BE STILL, MY SOUL

preached at S.LUKE’S QUEEN’S PARK BRIGHTON  on 24th February 2019. Text: Luke 8.22-25

My father had a very eventful 2nd World War. He served in the Navy and saw a lot of action in the Mediterranean and on the Arctic convoys.

Whether in big ships or small, in sweltering or freezing temperatures, in calm or rough seas, he developed – and later instilled in me – a fascination for the beauty and also the terrifying power of the ocean.

He was a man of quiet, simple and strong faith and he also had a fascination for the vagaries of human nature. Several times the ship he was on appeared to be in danger of sinking and he would often tell me how he had seen macho men who had always scoffed at the idea of religion sinking to their knees and remembering the words of the Lord’s Prayer from their childhood.

Fear of drowning is clearly a frightening experience and the prospect certainly terrified the disciples aboard their little boat on the lake or sea of Galilee.
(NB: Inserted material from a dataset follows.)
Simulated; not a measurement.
{"formula": "TlZnRuF6", "space_group": "Imma", "property": "refractive index and optical absorption", "method": {"name": "r²SCAN by independent particles, moved to HSE06's gap, without excitons, local fields, phonons or spin–orbit coupling", "program": "dft", "known_error": "We have no test on magnets, and in our tests on 54 other crystals with direct gaps over 1.2 eV, it missed the refractive index measured below the gap by 3% on average."}, "notes": ["Spin–orbit coupling, which is left out, may change the gap and this spectrum.", "The onsets share the error of HSE06's gap. In our one test on a magnet of a 4d or 5d metal HSE06's gap was about 2 eV wider than the measured one, and in 44 magnetic insulators of 3d metals it missed by 0.7 eV on average.", "Coordinates of k are in the reciprocal axes of the conventional cell.", "The remaining notes are on the crystal's structure and ground state.", "The magnetic orders were compared without spin–orbit coupling, which is strong on Ru, and can change which is lowest.", "r²SCAN can choose the wrong magnetic order, or give one to a crystal that really has none."], "caution": "Some of these results are doubtful; see the notes after them.", "structure": {"cell": {"a": 7.236, "b": 7.398, "c": 10.476}, "sites": [["Tl", "4e", 0, 0.25, 0.5914], ["Zn", "4c", 0.25, 0.25, 0.25], ["Ru", "4a", 0, 0, 0], ["F", "4e", 0, 0.25, 0.3222], ["F", "4e", 0, 0.25, 0.9194], ["F", "16j", 0.201, 0.0478, 0.1227]], "relaxed_in": "r²SCAN", "starting_structure": "a calculated one from the Alexandria database"}, "values": {"refractive_index_at_long_wavelengths": 1.67, "electronic_permittivity": 2.78, "refractive_index_at_589_nm": 1.7, "refractive_index_at_589_nm_by_polarisation": {"along a": 1.68, "along b": 1.73, "along c": 1.67}, "birefringence_at_long_wavelengths": 0.037, "birefringence_at_589_nm": 0.056, "abbe_number": null, "onset_of_direct_absorption_at_1_per_μm_eV": 2.92, "onset_above_band_gap_eV": 0.33, "onset_of_direct_absorption_at_10_per_μm_eV": 4.27, "direct_absorption_at_589_nm_per_μm": 0, "efficiency_of_an_ideal_solar_cell_0.5_μm_thick_by_direct_absorption_percent": 1.9}, "ground_state": {"method": "r²SCAN", "program": "dft", "energy_above_hull_meV_per_atom": 44, "magnetic_order": "antiferromagnetic"}, "notes_on_the_results": {"notes": ["Every transition is moved up by 1.87 eV, which makes the least direct gap 2.61 eV, as in HSE06. That is also its band gap, to within 0.02 eV.", "The transition across r²SCAN's least direct gap, at the zone-boundary point k = (0, 0, 1), is forbidden or nearly so: its Kane energy 2|p|²/m is under 0.01 eV. No transition at that point up to 3.0 eV higher has a mean Kane energy of 1 eV.", "Direct absorption that is under 1 per μm, but can still matter in a thick piece, begins at the least direct gap of 2.61 eV.", "Some polarisation reaches 1 per μm at 2.90 eV, and each has done so by 4.28 eV. But they don't all reach it at once until 4.91 eV. By axis, it is first reached at 4.12 eV along a, 2.90 eV along b and 4.27 eV along c.", "Up to 10 eV, the mean ε₂, smoothed by 0.1 eV, has peaks of 0.79 at 4.3 eV, 0.60 at 5.8 eV and 4.5 at 9.4 eV.", "The mean index rises by 0.0238 from 656 to 486 nm, for an Abbe number of 29.3, which doesn't count, since the crystal absorbs at or near those wavelengths.", "Sunlight (AM1.5G) offers 5.1 mA/cm² above the band gap of 2.59 eV, of which a film 500 nm thick on a mirror, with no reflection at its front, absorbs 0.9. With only the radiative loss of a perfect absorber with that gap, a film's efficiency would be 1.9%. That is as uncertain as the absorption near the edge.", "The shift exceeds the gap that it corrects, so the strength of the absorption near the edge is uncertain. Where that absorption is strong, the index is uncertain too, even at long wavelengths. In a magnet one shift for all transitions is crude, and those within an ion's own shell, which colour many such crystals, are missing. With Tl, spin–orbit coupling could lower the edge by anything from almost nothing to about 1.2 eV, and no value from this spectrum is corrected for that. If p, d or f levels of Tl form a band edge, spin–orbit coupling mixes them, which can brighten a weak or forbidden transition, though not one that parity forbids, and can shrink the spread between polarisations.", "The remaining notes are on the crystal's structure and ground state.", "Without a U, the gap in r²SCAN of a compound with moments on an open d shell can be several times too narrow."]}, "run_times": {"this_property": ["HSE06 single point with band energies (18 atoms, 3×3×3 k-mesh, bands at 6 k-points, spin-polarised): 79 s on 16 vCPUs (Intel Xeon).", "r²SCAN single point with independent-particle optics (18 atoms, 5×5×5 k-mesh, 152 bands, k·p interpolation between the k-points, spin-polarised): 63 s on 16 vCPUs (Intel Xeon).", "r²SCAN single point with independent-particle optics (18 atoms, 5×5×5 k-mesh, 1 k-point for the optics, 34 empty bands, spin-polarised): 46 s on 16 vCPUs (Intel Xeon).", "Together these used 50 vCPU-minutes."]}}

On a pilgrimage to the Holy Land some 20 years ago, Ellie and I were in the party who bought tickets for a short voyage across this large lake in what was touted as a “Jesus boat” i.e. one which resembled as closely as possible the size and shape of the one He might have used.

It was a most enjoyable trip. I remember a bit of wind and an  appreciable spray coming over the bow but it was a pretty calm crossing. The crew obviously knew what they were about and would have cancelled the sailing if their radar told them a storm was suddenly going to brew.

But it was not uncommon in biblical times for such sudden storms to arise without the sailors of those days being able to anticipate them. So it is not difficult to imagine the panic which gripped the disciples, even when we remember that at least four of them had been professional fishermen!

This little episode recounted in today’s gospel appears in Matthew, Mark and Luke in virtually identical form and must therefore have been a strong strand in the tradition handed down about the life of the crucified Lord.

Perhaps I should say the tradition handed down about the crucified saviour because in the light of the crucifixion and resurrection, the calming of the storm can be looked on as a sort of cameo victory over the forces of nature foreshadowing Christ’s ultimate victory over death and all the forces of evil in the world.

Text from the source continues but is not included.